On New York Ave at Utah, a modern 4-chair Barber Shop opens for business on 22 Jan. Hours 8 am to 7 pm.

CAN YOU KEEP A SECRET?

How good an American are you? Good enough to buy Bonds… to give your blood…….. to work in a war plant……… good enough to keep a secret? No matter how you answer the first three, if you can’t keep military and production secrets,—-you’re working for the enemy, because careless talk costs lives….the lives of our fighting men!……Naturally, none of us would knowingly tell the enemy anything that might cause a ship to be sunk, or a battle lost ——-no spy expects you to do that. But it’s all the little scraps of information ———production schedules, the location of some military unit ——put them all together, as enemy agents do, and the whole secret is disclosed, and the damage is done. The way we can prevent that, is to prevent our enemies from getting the little facts he needs —— by refusing to tell any kind of unpublished war secret to anyone. When military or production information is entrusted to you, keep it When you hear something that could possible help the enemy, remind the person who tells  it to you, that he’s risking the lives of soldiers and sailors needlessly. Don’t be a link in the chain of Axis agents ——-KEEP YOUR SECRETS —————SECRET!

Oak Ridge Journal for January 15, 1944

Oak Ridge Journal   75 years ago this week

January 15, 1944


A MESSAGE FROM OUR TOWN MANAGER

Some recent developments and future plans - - -

A local unit of the War Price and Rationing Administration has organized and will be located in Town Hall about 20 January - negotiation are complete for opening a jewelry  .5-10¢-$1.00 and up, and Miller’s Department Store (in buildings now under construction just east of the Community Store) - grocery store, beauty parlor and barber shop on New York Avenue - grocery store and beauty parlor on East Tennessee Avenue - filling stations at the intersections of East Village Road and Route 61, and West Gateway and Route 61 - garage and repair station near the intersection of East Village Road and Route 61 - a general Information Bulletin of the Townsite is ready for distribution - a central file of all residents’ addresses is nearing completion - a community employment bureau for Townsite people and employers will start operation within a week - the Recreation and Welfare Association present charter calls for an election of officers on 1 February - a 24-hour nursery school will be opened in 60 days - organized baseball, soft ball, tennis, etc., leagues are being planned - a skating rink will be opened, if we can locate skates and get a building - plans for providing more non-commercial recreation activities are being formulated - all signed Suggestions to the Town Manager are being answered.

P. E.  O’MEARA,

Captain, Corps of Engineers,

       Town Manager


AT THE CENTER THEATRE

Saturday, 15 January

TWO SENORITAS FROM CHICAGO

Joan Davis —- Jinx Falkenburg


Thursday & Friday, 20 & 21 Jan.

WE’VE NEVER BEEN LICKED

R. Quine —- Nosh Berry, Jr.

         M. O’Driscoll


Saturday, 22 January

HE’S MY GUY —- Dick Foran

        Joan Davis


THIS WEEK IN OAK RIDGE

WEDNESDAY, Jan. 19th:

5 & 6 PM Dance Classes (See Monday)

7:30 PM Badminton - High School Gym

8:00 PM Square Dance - Old Rec.
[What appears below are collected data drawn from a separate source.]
Surrogate-model predictions

NbRu(101) deposited on B₆As(101̄1) by surrogate r2SCAN+rVV10 (remark: this method failed a lab check: work of separation) => work of separation 4.03 J/m²
LiAlSi(110) deposited on BaAgSb(101̄0) by surrogate r2SCAN+rVV10 => work of separation 0.73 J/m²
HoRh(100) deposited on KNdTe₂(0001) by surrogate r2SCAN+rVV10 (remark: this method failed a lab check: work of separation) => work of separation 0.44 J/m²
BaSe(100) deposited on cubic GeTe(100) by surrogate r2SCAN+rVV10 => work of separation 0.43 J/m²
Ti₅Si₄(100) deposited on KN₃(100) by surrogate r2SCAN+rVV10 (remark: this method failed a lab check: work of separation) => work of separation 1.09 J/m²
MgPSe₃(0001) deposited on CdCl₂(0001) by surrogate r2SCAN+rVV10 => work of separation 0.21 J/m²
TaS₂(0001) deposited on TlInS₂(0001) by surrogate r2SCAN+rVV10 (remark: this method failed a lab check: work of separation) => work of separation 0.39 J/m²
ErMg(100) deposited on Sn(100) by surrogate r2SCAN+rVV10 => work of separation 2.43 J/m²
CdSnAs₂(100) deposited on Cu₂ZnGeTe₄(100) by surrogate r2SCAN+rVV10 => work of separation 1.56 J/m²
PrAlO₃(011̄2) deposited on WO₃(001) by surrogate r2SCAN+rVV10 => work of separation 1.84 J/m²
Nb(100) deposited on CdBr₂(0001) [4H polytype] by surrogate r2SCAN+rVV10 (remark: this method failed a lab check: work of separation) => work of separation 1.19 J/m²
PtCoO₂(011̄2) deposited on LaCuOSe(100) by surrogate r2SCAN+rVV10 (remark: this method failed a lab check: work of separation) => work of separation 0.94 J/m²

Hall


FRIDAY, Jan. 21st:

7:45 PM Little Theatre Night -

High School Auditorium


CIVIL AIR PATROL SQUADRON 

Resumes Regular Tuesday Meetings

At 7:45 P.M. Tuesday last the Oak Ridge Squadron of the Civil Air Patrol met for its second regular Tuesday meeting in 1944. Meetings will now be regualrly at the High School. The drill and instruction program were resumed, and it is hoped that many members will be able to complete the basic program by early summer. All members who want to get into active C.A.P, work should make it a point to attend theTuesday meetings of the squadron  regularly. As time  goes on there will be calls for active C. A. P. members to do special duty such as courier service. Bear in mind no one must serve duty if it interferes with regular work. This is a splendid opportunity for all who want to get aeronautical experience and at the same time to pinch-hit for Uncle Sam on emergency and other special occasions…


CHURCH SERVICES


PLACE: CHAPEL ON THE HILL

Friday, 14 Jan. 8:00 PM Jewish Services

            Saturday, 15 Jan.

7:30 PM Catholic Confessions


Sunday, 16 Jan.

7:30 AM Catholic Holy Mass

11:00 AM The United Church

2:00 PM Lutheran Services

5:00 PM Vespers - Episcopal

6:30 OM United Church Services

_____________________________________

BAPTIST SERVICES

PLACE:      THE HIGH SCHOOL

                  SUNDAY, 16 JANUARY:

9:45 AM - 10:45 AM  SUNDAY SCHOOL

11:00 AM - 12:00 CHURCH SERVICES

6:30 PM TRAINING UNION

____________________________________

PLACE:   TOWNSITE CENTER THEATRE

SUNDAY, 16 JANUARY:

11:00 AM Catholic Holy Mass

________________________________

PLACE:   PINE VALLEY SCHOOL AUDITORIUM

11:    AM Sunday Bible Study & Communion 

7:30 PM Wed.  -Midweek Bible Class

BUY WAR BONDS

FOURTH DRIVE

COMING STARTING


ATTENTION DORMITORY RESIDENTS

There is a special FIRE and THEFT Insurance Policy available to dormitory residents and others living in Oak Ridge. This policy insures your personal effects for FIRE and THEFT not only in your dormitory room but outside as well, at a special rate allowed only to those living in Oak Ridge, so take advantage of the opportunity to insure your belongings by dropping into the Office at the Old Rec. Hall — Office #1, first door on your left, or phone 637-J for further information. This special insurance costs only $10.00 for $500 worth of protection for the year.


SHOPPER’S COLUMN

This is one year when none of us “D-Fence” workers in Oak Ridge have to hunt around for New-Year’s resolutions. We’ve all made the most of important ones - to ourselves: - To conserve, buy bonds, avoid hoarding, and to make Oak Ridge a finer place to live. To plunge into the swim toward Victory as though wild beasts were after us(and they are).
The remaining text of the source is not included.